Lately it seemed like Browne had receded into the confines of his tailor-shop-cum-laboratory, content to make his line in peace. But now, thanks to the December issue of GQ, in which Browne is named Designer of the Year, the hullabaloo is sure to begin again, and it’s doubtful that the rhetoric will have changed.

Like football, menswear is a game of inches, and for some the small measure of fabric that separates a trouser hem from no-break to flood-length, and from flood-length to up-in-the-stratosphere, is a sacred quantity, a measure ensconced in history since the time when men first shed their culottes and donned trousers.

Of course, trouser length has always been a matter of preference, but for Thom Browne’s detractors (Alan Flusser famously called Browne’s designs “the most irresponsible clothes I have ever seen in my 30 years in fashion”), the designer has found the line that separates the preferential from the tasteless and brazenly crossed it, bare ankles shining in the sunlight.

Lost in all the name-calling and rule-citing lies the real question: Why all the fuss about Thom Browne?  Ignore his conceptual runway stuff and what you have is a well made collection much more involved with the continuing tradition of American style than most other designers working today.

But for those who are anti-Thom, that’s part of the problem.
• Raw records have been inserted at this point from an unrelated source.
Calculated properties

formula  space group  experiment  method  volume [Å³/atom]
Na2HgS2  No. 139  -  r2SCAN  26
Hf4CN3  No. 221  -  PBEsol  12
delafossite ScCuO2  No. 166  volume = 12.75 Å³/atom (diffraction)  PBE+U  13
tetragonal lead titanate  No. 99  volume = 12.63 Å³/atom (diffraction)  r2SCAN  13
Mo3Au  No. 225  -  PBEsol  16
TaLuS2  P-6m2  -  r2SCAN  21
rocksalt strontium sulfide  -  volume = 27.14 Å³/atom (diffraction)  PBEsol  27
NiAs-type nickel(II) telluride  No. 194  volume = 18.45 Å³/atom (diffraction)  PBEsol  18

{"formula": "orthorhombic Br3FK2V", "sg": "Immm", "case": "on the lattice of K2VCl3F", "xc": "optB88-vdW", "maximum spin magnetic moment on a single atom [μB]": 2.593}
{"formula": "W2Al", "sg": "P63/mmc", "xc": "r2SCAN meta-GGA", "atomic volume [Å³/atom]": 15.3}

Simulation summary

When CdMn3Te4 (space group P-43m) is calculated with r2SCAN+rVV10, the shear modulus is 12 GPa and the Young's modulus of elasticity is 33 GPa. When Cd3I5 (space group C2/m) is calculated with r2SCAN+rVV10, the shear modulus is 7 GPa and the Young's modulus of elasticity is 19 GPa. When the lanthanum platinum selenide La2PtSe2 (space group Pnma, No. 62) is calculated with HSE06, the calculated min. direct gap is 1.34 eV and the calculated energy gap including spin-orbit interaction is 0.82 eV. We ran r2SCAN on the cesium tin germanide CsSn2Ge3 (space group C2/m, No. 12) and found that its bulk modulus B is 39 GPa. When AlSiCN (space group Pca21, No. 29) is calculated with r2SCAN, the density is 3.24 g/cc, the E_hull (compound itself excluded from the hull) is 25 meV atom⁻¹ and the E_coh is 6.11 eV atom⁻¹. When TaSc4C4Br (space group P63/mmc, No. 194) is calculated with r2SCAN, the average surface energy of the equilibrium crystal shape is 0.83 J/m², the fraction of the Wulff shape covered by the predominant {hkl} family is 70 %, the equilibrium morphology flatness is 4.86, the elongation of the equilibrium crystal shape is 1, the sphericity Ψ of the equilibrium particle shape is 0.63 and the formation energy ΔEf for a 5 nm crystallite is -0.790 eV atom⁻¹. When CsNaSc2Ir10Ge4 (space group P4/mmm) is calculated with r2SCAN, the average surface energy of the equilibrium crystal shape is 0.72 J/m², the fraction of the Wulff shape covered by the predominant {hkl} family is 69 %, the equilibrium morphology flatness is 4.32, the elongation of the equilibrium crystal shape is 1, the sphericity Ψ of the equilibrium particle shape is 0.66 and the formation energy ΔEf for a 5 nm crystallite is -0.273 eV atom⁻¹. When the NiPSe(001) surface (space group Pbca, No. 61) is calculated with r2SCAN, the WF is 4.90 eV. We ran r2SCAN+rVV10 on the cesium cadmium sulfide Cs2Cd3S4 (space group P42/mcm, No. 132) and found that its density is 4.68 g/cc and its E_coh is 3.01 eV atom⁻¹. We ran the study of a defect (r2SCAN, against HSE06's band edges, with one trapped carrier's self-interaction removed) on sodium substituting for cadmium in cadmium zinc oxide Cd2ZnO3 (space group Imm2, No. 44) and found that its defect formation energy E_f (EF at midgap, most favorable chemical potentials) is 1.18 eV. When MnO (space group I-4m2) is calculated with r2SCAN, the bulk modulus B is 120 GPa. Measurements on MnO (Fm-3m) find a bulk modulus of 144 GPa (powder, high-pressure X-ray diffraction). When Mg2GeTe4 (space group Pnma, No. 62) is calculated with r2SCAN+rVV10, the shear modulus is 19 GPa and the Young's modulus of elasticity is 48 GPa.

According to r2SCAN+rVV10, a neutral Cl vacancy defect (Vac_Cl) in vacancy-ordered double perovskite cesium hexachlorostannate (Fm-3m) (36-atom host supercell) has a total spin moment ms of the cell of 1 Bohr magnetons and a largest local spin magnetic moment μ_spin of 0.313 Bohr magnetons.
At the DFT (LDA) level, trigonal MgAl2H8 (magnesium alanate) (P-3m1) shows an average volume per atom of 11.9 Å3/atom.
At the DFT (LDA) level, the (11-20) surface of GaScN2 (R3m) (5.0 Å film) shows a CBM depth below vacuum of 3.20 eV.
At the HSE06@PBE level, the (010) facet of orthorhombic ordered Sn0.5Si0.5O2 (Cmmm) (slab thickness = 12.9 Å) shows an ionization energy of 8.59 eV.
According to DFT (PBE), rhombohedral As2FeAlO6 (R3m) has a largest local spin magnetic moment μ_spin of 3.952 Bohr magnetons.
According to DFT (r2SCAN), monoclinic H4MgZnO4 (C2/m) has a calculated bandgap of 3.62 eV.
At the PBE+D3 level, hexagonal MgPb2 (P-6m2) shows a DOS within ~0.2 eV of EF of 0.467 states/eV per atom.
At the DFT (PBE) level, the (010) facet of orthorhombic BaAg2SnSe4 (I222) (slab thickness = 7.7 Å) shows a calculated lowest direct bandgap of 1.535 eV.
At the PET-OMAD-S (machine-learned potential) level, substitutional Ti on the Hf site (Ti_Hf) in trigonal HfTaNbC3 (P3m1) (1/4 substitution) shows a substitution energy E_sub of 0.28 eV.
According to DFT (LDA), SnGePCl (Pmn21) has a calculated lowest direct bandgap of 1.180 eV.
At the SevenNet-l3i5 (machine-learned potential) level, Cl substituting for O in LaOH (P4/nmm) (1 in 8) shows a substitution energy E_sub of 2.63 eV.
According to DFT (PBEsol), the (11-20) surface of KLuS2 (R-3m) (6.0 Å film) (remark: doubtful: it includes the strain energy of another functional's geometry) has a surface energy γ of 0.86 J m-2.
At the DFT (PBEsol) level, triclinic LiAgMgC2O6 (P1) shows a ρ_calc of 3.814 g cm⁻³, a nearest-neighbor distance averaged over all atoms of 1.519 angstrom, a mean bond length at the Ag site for 3-fold coordination of 2.304 angstrom and a mean bond length at the Li site for 3-fold coordination of 2.000 angstrom.
According to r2SCAN+D3(BJ), monoclinic WSeTe (Pm) has an E_form of -0.34 eV per atom.
At the DFT (r2SCAN) level, the (001) surface of Sr (Im-3m) (16.3 Å film) shows an E_vac − EF of 2.52 eV. Experiment gives Sr (Fm-3m) a work function of 2.74 eV (approximate, photoelectric threshold).
According to revPBE+D3(BJ), the (100) facet of tetragonal La2GaAlO6 (I4/m) (slab thickness = 10.8 Å) has a calculated bandgap of 3.41 eV.
At the DFT (LDA) level, substitutional S on the Br site (S_Br) in a sheet of MoAsBr (1/12 substitution) (remark: doubtful) shows an E_vac − EF of 5.89 eV.
According to DFT (PBEsol), the (11-20) surface of wurtzite AlN (P63mc) (4.7 Å film) has an ionization energy of 5.44 eV. In experiments on AlN (P63mc), the ionisation energy is 9.5 eV (air-exposed epitaxial film, unchanged after sputter and anneal, synchrotron ARUPS).
According to PBE+D3(BJ), a sheet of InS (P63/mmc) (3 layers) has an ionization energy of 5.99 eV.
At the WC level, the (001) surface of rock-salt TiN (Fm-3m) (10.5 Å film) (remark: doubtful: it includes the strain energy of another functional's geometry) shows a surface energy γ of 1.45 J m-2.
At the revTPSS level, a sheet of WMoTe4 (Pmma) (3 layers) shows an ionization energy of 4.78 eV.
According to HSE06+D3(BJ), monoclinic BiSbSTe2 (Cm) has a calculated bandgap of 0.53 eV.
According to DFT (PBE), neutral C on the Ge site (C_Ge) in rhombohedral Si2CGe (R3m) (28 atoms per supercell, pure elements as reference) has a ΔEf of 4.20 eV.
According to HSE06@PBE, the (110) facet of tetragonal barium peroxide (slab thickness = 13.3 Å) (remark: doubtful: the cell, or its vacuum, may be too small for this result) has a calculated lowest direct bandgap of 3.851 eV.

First-principles data

compound  space group  case  method  result  experiment
Fe7Pd  R-3m, no. 166  -  GGA-PBEsol  magnetic moment 2.27 μ_B/atom  -
δ-hafnium(III) nitride  -  -  PET-MAD-S 1.6 (machine-learned potential)  V/N 11.6 Å3/atom  volume = 11.53 Å³/atom (diffraction)
BiSb5O8S  P1, no. 1  -  GGA-PBEsol  V/N 17.3 Å3/atom  -
Na2BaSnCl6  R3  on the lattice of Na2SrSnCl6  HSE  softest optical mode frequency at q = 0 (negative if unstable) 61.45 cm^-1  -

Computed values

Q: What does DFT-r2SCAN give for Mg4IrGe (C2/c)?
A: The absorption of a small sphere in water (400 to 700 nm) is 17 μm²/μm³ and the absorption of a small sphere in water (700 to 1350 nm) is 5.4 μm²/μm³.

Q: What does DFT-r2SCAN give for Y$_{3}$TiGa$_{12}$ (#123)?
A: The absorption of a small sphere in water (400 to 700 nm) is 11 μm²/μm³ and the absorption of a small sphere in water (700 to 1350 nm) is 3.9 μm²/μm³.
DFT results

crystal  space group  method  result
Sc2GeTe4  C2/m  r2SCANh  computed minimum direct energy gap 1.35 eV; density 5.33 g cm⁻³; energy above the lowest-energy combination of other phases 56 meV per atom
Hg4ZnTe5  R3m  HSE06+D3  computed minimum direct energy gap 0.34 eV; computed band-gap energy (incl. SOC) 0.00 eV; density 7.75 g cm⁻³; energy above the lowest-energy combination of other phases 12 meV per atom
Computed values

* K5AuI4 (space group I4/mmm): perturbation theory (r²SCAN) optical dielectric constant (AMSET input) 3.0
* HfSnO4 (space group P2/c), temperature: 600, bands: hse06, carriers: electrons, doping: 19: perturbation theory (r²SCAN) optical dielectric constant (AMSET input) 4.2
* kesterite CZGS (space group I-4), temperature: 600, bands: hse06, carriers: electrons, doping: 19: perturbation theory (r²SCAN) optical dielectric constant (AMSET input) 8.2
* ScNbPd2Sn2 (space group R3m): perturbation theory (r²SCAN) optical dielectric constant (AMSET input) 20.7
* B (space group Pnnm): perturbation theory (r²SCAN) optical dielectric constant (AMSET input) 11.2
* 3C-gallium(III) phosphide: perturbation theory (r²SCAN) optical dielectric constant (AMSET input) 9.4
* PbCu2O2 (space group C2/c): perturbation theory (r²SCAN) optical dielectric constant (AMSET input) 8.0
* zinc blende beryllium selenide: perturbation theory (r²SCAN) optical dielectric constant (AMSET input) 5.6
* ordered In0.875Ga0.125P (space group F-43m): perturbation theory (r²SCAN) optical dielectric constant (AMSET input) 9.7
* CdAlBiTe (space group R3m), temperature: 900, bands: hse06, carriers: electrons, doping: 19: perturbation theory (r²SCAN) optical dielectric constant (AMSET input) 11.5
* CaPb3Te4 (space group R-3m), temperature: 600, bands: hse06, carriers: holes, doping: 19: perturbation theory (r²SCAN) optical dielectric constant (AMSET input) 14.3
* BeSnSb2 (space group I-42d): perturbation theory (r²SCAN) optical dielectric constant (AMSET input) 14.0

Browne has struck a nerve with so many not because he messed with the suit, but because he messed with the quintessential American suit, the three-button, gray flannel, natural-shouldered suit.
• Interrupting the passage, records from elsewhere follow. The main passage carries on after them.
Simulation summary

Ti3V2CN4 (R3m), shear strain of +1.8% between the [0001] and [1-100] directions by DFT (PBEsol) → density of states within about 0.2 eV of the Fermi level 0.484 states/eV per atom, energy relative to the unstrained cell 2.127 meV/atom, shear stress 4.198 GPa
Pt2Si (P6_3/mmc), P = 3 GPa by WC → density of states within about 0.2 eV of the Fermi level 0.403 states/eV per atom
ordered AlAs0.25Sb0.75 (Cmmm), P = 2 GPa by DFT (PBEsol) → density of states within about 0.2 eV of the Fermi level 0.446 states/eV per atom
ordered Ge0.625Sn0.375 (P3m1), under biaxial strain of -3% in the (11-20) plane by PBE+D3 → density of states within about 0.2 eV of the Fermi level 0.089 states/eV per atom, energy relative to the unstrained cell 17.70 meV/atom, mean in-plane stress, positive in tension -3.382 GPa
WMo3Ir2Pt2 (Pmm2), +3.6% [010] uniaxial strain by DFT (PBEsol) → density of states within about 0.2 eV of the Fermi level 0.579 states/eV per atom, energy relative to the unstrained cell 26.18 meV/atom, uniaxial stress, positive in tension 14.79 GPa
CuIn2 (Amm2), P = 1 GPa by DFT (PBE) → density of states within about 0.2 eV of the Fermi level 0.392 states/eV per atom
PdPtCo2O4 (C2/m), under biaxial strain of -3% in the (100) plane by DFT (PBEsol) → density of states within about 0.2 eV of the Fermi level 0.211 states/eV per atom, mean in-plane stress, positive in tension -14.46 GPa
In2Ga2N3As (P3m1), at 4 GPa by r2SCAN+rVV10 (remark: doubtful: the k-mesh, or the interpolation on it, may be too coarse) → density of states within about 0.2 eV of the Fermi level 0.179 states/eV per atom
MnVSi2 (P2_1), -1.2% [010] uniaxial strain by DFT (PBEsol) → density of states within about 0.2 eV of the Fermi level 0.800 states/eV per atom, spin polarisation near the Fermi level 3.63 %, largest spin moment on one atom 0.698 μB, energy relative to the unstrained cell 1.867 meV/atom, uniaxial stress, positive in tension -3.965 GPa
Hg3CdS2Te2 (P4/mmm), P = 3 GPa by DFT (PBE) → density of states within about 0.2 eV of the Fermi level 0.470 states/eV per atom
Sr2TiNbSe6 (P4/mmm) by PW91 (remark: doubtful) → density of states within about 0.2 eV of the Fermi level 0.357 states/eV per atom
α-NiS, under biaxial strain of +2% in the (0001) plane by DFT (PBEsol) → density of states within about 0.2 eV of the Fermi level 0.658 states/eV per atom, mean Fermi velocity 3.636 10⁵ m/s, energy relative to the unstrained cell 7.756 meV/atom, mean in-plane stress, positive in tension 4.931 GPa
First-principles data

GeTi₃C₃Sn (Pmmm) by r2SCAN => mean density of states in a window of roughly ±0.2 eV centred on EF 0.228 states/eV per atom
La2FeAlO6 (P4/mmm) by r2SCAN => mean density of states in a window of roughly ±0.2 eV centred on EF 0.236 states/eV per atom, electron spin polarization in an energy window around EF -53.80 %, maximum atom-resolved spin moment 2.186 μB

DFT results

Formula, System, Method, Remark, Total magnetic moment per cell [Bohr magnetons], Highest spin moment of any atom [Bohr magnetons]
1T-platinum(IV) sulfide, "Bi_S, substitution level 1/18", r2SCAN+D3(BJ), doubtful, 0.407, 0.058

At the HSE06 level, Ca4Ni4Al (C2/m) (+0.75% biaxial strain in the (010) plane) shows a mean density of states in a window of roughly ±0.2 eV centred on EF of 0.378 states/eV per atom, a total energy per atom referenced to zero strain of 0.728 meV/atom and a half-trace of the in-plane stress tensor (compression negative) of 0.730 GPa. According to DSH, ScNbO4 (Cmmm) has a computed energy band gap of 4.32 eV. Experiment gives ScNbO4 (monoclinic wolframite-type, P2/c) a band gap of 4.8 eV (powder, UV-vis diffuse reflectance).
DFT results

Hf5SiN8 (space group R-3m) by PET-OMAD-S (machine-learned potential) → mean atomic volume 12.2 Å^3/atom
spinel MnRh2O4 by MACE-MPA-0 (machine-learned potential) → mean atomic volume 11.9 Å^3/atom
In2GaSb3 (space group P3m1) by PET-MAD-S 1.6 (machine-learned potential) → mean atomic volume 33.0 Å^3/atom
Zn2Sn2P3As (space group C2) by PBEsol → mean atomic volume 22.9 Å^3/atom
TaW3Se5Te3 (space group Pm) by PBE+D3(BJ) → mean atomic volume 21.9 Å^3/atom
GeSi2 (space group I-4m2), +2% uniaxial strain along [001] by PBE → mean atomic volume 21.6 Å^3/atom
lanthanum zinc titanate (space group Fm-3m) by r2SCAN → mean atomic volume 12.1 Å^3/atom [experimental value: La2ZnTiO6 (P21/c): volume = 12.33 Å³/atom (diffraction)]
AgLi2CuS2 (space group P-6m2), at 12 GPa by LDA → mean atomic volume 12.9 Å^3/atom
Si (space group I-43m) by PBE → mean atomic volume 22.4 Å^3/atom [experimental value: Si (Fd-3m): volume = 20.02 Å³/atom (diffraction)]
cobalt digermanide (space group Cmce) by PET-OMAD-S (machine-learned potential) → mean atomic volume 14.0 Å^3/atom
MnLi2Sn (space group Fm-3m) by PBE → mean atomic volume 16.6 Å^3/atom
Cs4LiFeBr8 (space group P4/mmm), +4.5% biaxial strain in the (001) plane by PET-OMat-S (machine-learned potential) → mean atomic volume 50.3 Å^3/atom
HfZrGe2O8 (space group I-4), +2% biaxial strain in the (100) plane by PBE → mean atomic volume 11.0 Å^3/atom
AgCu3O2 (space group R-3m), at 16 GPa by PBEsol → mean atomic volume 12.1 Å^3/atom
Cd2SSe (space group P3m1), at 1.5 GPa by SevenNet-l3i5 (machine-learned potential) → mean atomic volume 27.3 Å^3/atom
Ba2SrHfTi2O9 (space group Cmmm), -1% biaxial strain in the (001) plane by r2SCAN → mean atomic volume 12.9 Å^3/atom
PdMnSb (space group I-4m2) by PBEsol (remark: not the ground state) → mean atomic volume 19.5 Å^3/atom [experimental value: PdMnSb (F-43m): volume = 20.16 Å³/atom (diffraction)]
IrPdSi2 (space group Pmn2_1), -1.5% biaxial strain in the (001) plane by r2SCAN → mean atomic volume 14.3 Å^3/atom
Zn2STe (space group R3m), +0.75% uniaxial strain along [0001] by PBE → mean atomic volume 24.7 Å^3/atom
VNbSe4 (space group Cmmm) by PBEsol → mean atomic volume 21.2 Å^3/atom
GaAl2SbAs2 (space group I-4m2), at 2 GPa by PBE → mean atomic volume 25.0 Å^3/atom
PbSrGe2O6 (space group P4/mmm) by PBE → mean atomic volume 11.6 Å^3/atom
YSc3InN5 (space group Imm2), at 5 GPa by PBE → mean atomic volume 12.2 Å^3/atom
SnGeSi (space group C2/m), +1% biaxial strain in the (001) plane by LDA → mean atomic volume 24.6 Å^3/atom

To say Thom Browne looks like Pee-Wee Herman is inaccurate: He looks like J. Press on heroin. But who’s to say that J. Press (and American style in general) doesn’t need the occasional shot in the arm? How is Browne’s riff on the gray flannel suit any different than Sidney Winston’s scissor-happy experiments with patches of madras and tweed 50 years ago?

In GQ’s article, Browne reveals how traditional American clothing serves as his own source of inspiration, how nostalgia can transform a sense of history, and what can happen when that nostalgia is brought to the design table. The following excerpts are often interesting and sometimes bewildering. Below them are looks from Browne’s Black Fleece collection for Brooks Brothers. — ZACHARY DELUCA

He’s wearing a dark gray Thom Browne suit and a narrow tie cut from the same material. He could be an early-’60s banker, a defense contractor, an IBM executive studying a printout from a computer the size of a one-bedroom apartment. Except nobody at DuPont or Young & Rubicam dressed quite like this.
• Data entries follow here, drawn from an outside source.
Computed values

Formula & Symmetry & Method & Result \\
\hline
tetragonal Sr$_2$AuZn$_4$Al$_3$ & No. 115 & r2SCAN meta-GGA & second-order elastic constant C$_{11}$ 103 GPa; second-order elastic constant C$_{12}$ 17.9 GPa; second-order elastic constant C$_{13}$ 55.2 GPa; second-order elastic constant C$_{33}$ 89.2 GPa; second-order elastic constant C$_{44}$ 23.5 GPa; second-order elastic constant C$_{66}$ 22.1 GPa \\
orthorhombic BaGa$_2$Se$_2$S$_2$ & No. 66 & r²SCAN+rVV10 & Pugh's ductility index (B/G) 1.84; longitudinal sound velocity v$_L$ 3.67 km s⁻¹; transverse elastic wave velocity v$_t$ 2.06 km s⁻¹; mean acoustic wave velocity 2.29 km s⁻¹; T$_{Debye}$ 227 K; κ$_{ph}$,min 0.48 W/m·K \\
GdGa6 & P4/nbm & r2SCAN meta-GGA & n(Ga 4p) per atom summed over filled states 2.0; mean energy of the filled gallium 4p states measured from the Fermi level -3.85 eV \\
orthorhombic Pd$_6$PtCu$_5$ & No. 65 & r2SCAN meta-GGA & C$_{abs}$/V of a small sphere in water (400–700 nm) 19 μm²/μm³; C$_{abs}$/V of a small sphere in water (700–1350 nm) 3.8 μm²/μm³ \\
tetragonal Zr$_2$Pt$_9$Ga & No. 123 & r2SCAN meta-GGA & average Bader charge of Zr 1.96 e; average Bader charge of Pt -0.54 e; average Bader charge of Ga 0.95 e \\
monoclinic Au$_4$AlGe & No. 15 & r2SCAN meta-GGA & electric field gradient V$_{zz}$ at Al 0.69 ×10²¹ V/m²; η$_Q$(Al) 0.51; absolute value of eQV_zz/h at the aluminum nucleus 2.44 MHz; highest zero-field quadrupole resonance frequency of the Al nuclei 0.700 MHz; electric field gradient V$_{zz}$ at Ge 2.87 ×10²¹ V/m²; η$_Q$(Ge) 0.85 \\
tetragonal Ca$_2$AlO$_4$ & No. 139 & r2SCAN meta-GGA & formation energy from the elements -2.96 eV per atom \\
tetragonal Cu$_2$MnGeTe$_4$ & No. 121 & r²SCAN+rVV10 & n(Ge 4p) per atom summed over filled states 2.4; n(Te 5s) per atom summed over filled states 1.8; occupied Te 5s band center relative to the valence band maximum -11.74 eV; n(Te 5p) per atom summed over filled states 4.6; occupied Te 5p band center relative to the valence band maximum -3.29 eV \\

Bi3Ni2 in P-3m1, trigonal
functional: AM05
remark: doubtful: it includes the strain energy of another functional's geometry
heat of formation: 0.15 eV per atom

ordered Ga0.4Al0.6P in Imm2, orthorhombic
functional: LDA
remark: doubtful: it includes the strain energy of another functional's geometry
heat of formation: -0.52 eV per atom

Ga4SbAs2P in P-42m
functional: PBE+D3
heat of formation: -0.31 eV per atom

C5Ge3Si5Sn3 in P3m1, trigonal
functional: vdW-DF
remark: doubtful: it includes the strain energy of another functional's geometry
heat of formation: 0.47 eV per atom

IrCuGe2 in Pnnm
functional: PET-OMat-S (machine-learned potential)
heat of formation: -0.15 eV per atom

Ga2PSb in Pmm2
functional: SevenNet-0 (machine-learned potential)
heat of formation: -0.23 eV per atom

LaMgO4Sc in I4mm, tetragonal
functional: r2SCAN
heat of formation: -3.30 eV per atom

Co3PtSi8 in Pmmm, orthorhombic
functional: LDA
heat of formation: -0.57 eV per atom

ordered Hf0.25Zr0.75Si in Pmm2, orthorhombic
functional: PBE
heat of formation: -0.54 eV per atom

Bi2NiO6Sn in Cm, monoclinic
functional: PBEsol
remark: not the ground state; doubtful: it includes the strain energy of another functional's geometry
heat of formation: -1.23 eV per atom

Nb5Si3 in P63/mcm
functional: MACE-MPA-0 (machine-learned potential)
heat of formation: -0.61 eV per atom
observed: Nb5Si3 (I4/mcm): formation enthalpy = -486 kJ/mol, or -0.629 eV/atom (298 K)

normal spinel Fe2O4Ti
functional: PBE
heat of formation: -1.81 eV per atom
observed: formation enthalpy = -1497.5 kJ/mol (ulvöspinel, 298 K)

spinel CoNi2O4 in Fd-3m
functional: PBE+U
heat of formation: -1.21 eV per atom

Cr3F12K2Li in R-3m, rhombohedral
functional: PBE+U
heat of formation: -3.09 eV per atom

BiCsSeTe in Pmm2, orthorhombic
functional: SevenNet-l3i5 (machine-learned potential)
heat of formation: -0.59 eV per atom

CuS in Fm-3m, cubic
functional: PBEsol
heat of formation: -0.16 eV per atom
observed: CuS (covellite, P63/mmc): formation enthalpy = -53.1 kJ/mol, or -0.275 eV/atom (298.15 K)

He looks like a time traveler, an emissary from planet 1958. The Man Who Fell to West 12th Street. Observe the exposed calf below his abbreviated pant leg, the severe brush cut on his peanut-shaped head, the shiny black personal-injury-lawyer briefcase on the floor by his feet. Greetings, rumpled humans.

Decisions, decisions. Browne likes John F. Kennedy’s two-button Brooks Brothers suits, less because he admires John F. Kennedy—“It’s nothing political at all”—and more because he likes the America that Kennedy lived in.

Early on, he’d wash vintage suits and throw them in the dryer. He was trying to make them look like Thom Browne suits before anybody knew what a Thom Browne suit was. He was thinking about that late-’50s-early-’60s organization-man moment, post–electric typewriter, pre–Meet the Beatles. He wanted a suit that looked the way he thought suits had looked back then. The distinction matters; the silhouette of the Thom Browne suit actually, technically started out as Browne misremembering classic American tailoring.

And when he borrows elements from womenswear, ties a guy up, dresses a guy like a bird, he’s not gluing new pages into the Preppy Handbook or imagining a world where JFK could greet the New Frontier in a jacket puffed out with tulle; he’s just trying to do something that hasn’t been done before.

(He buys the briefcases on eBay. They’re Samsonite, or something like it, and he thinks they’re perfect. “Some things are so perfect there’s no need to redesign them,” he says. “This is one of those things.” He feels this way about Sperry Top-Siders, too—“Good ol’ Sperry did a good job”—and Levi’s, although he doesn’t own jeans.)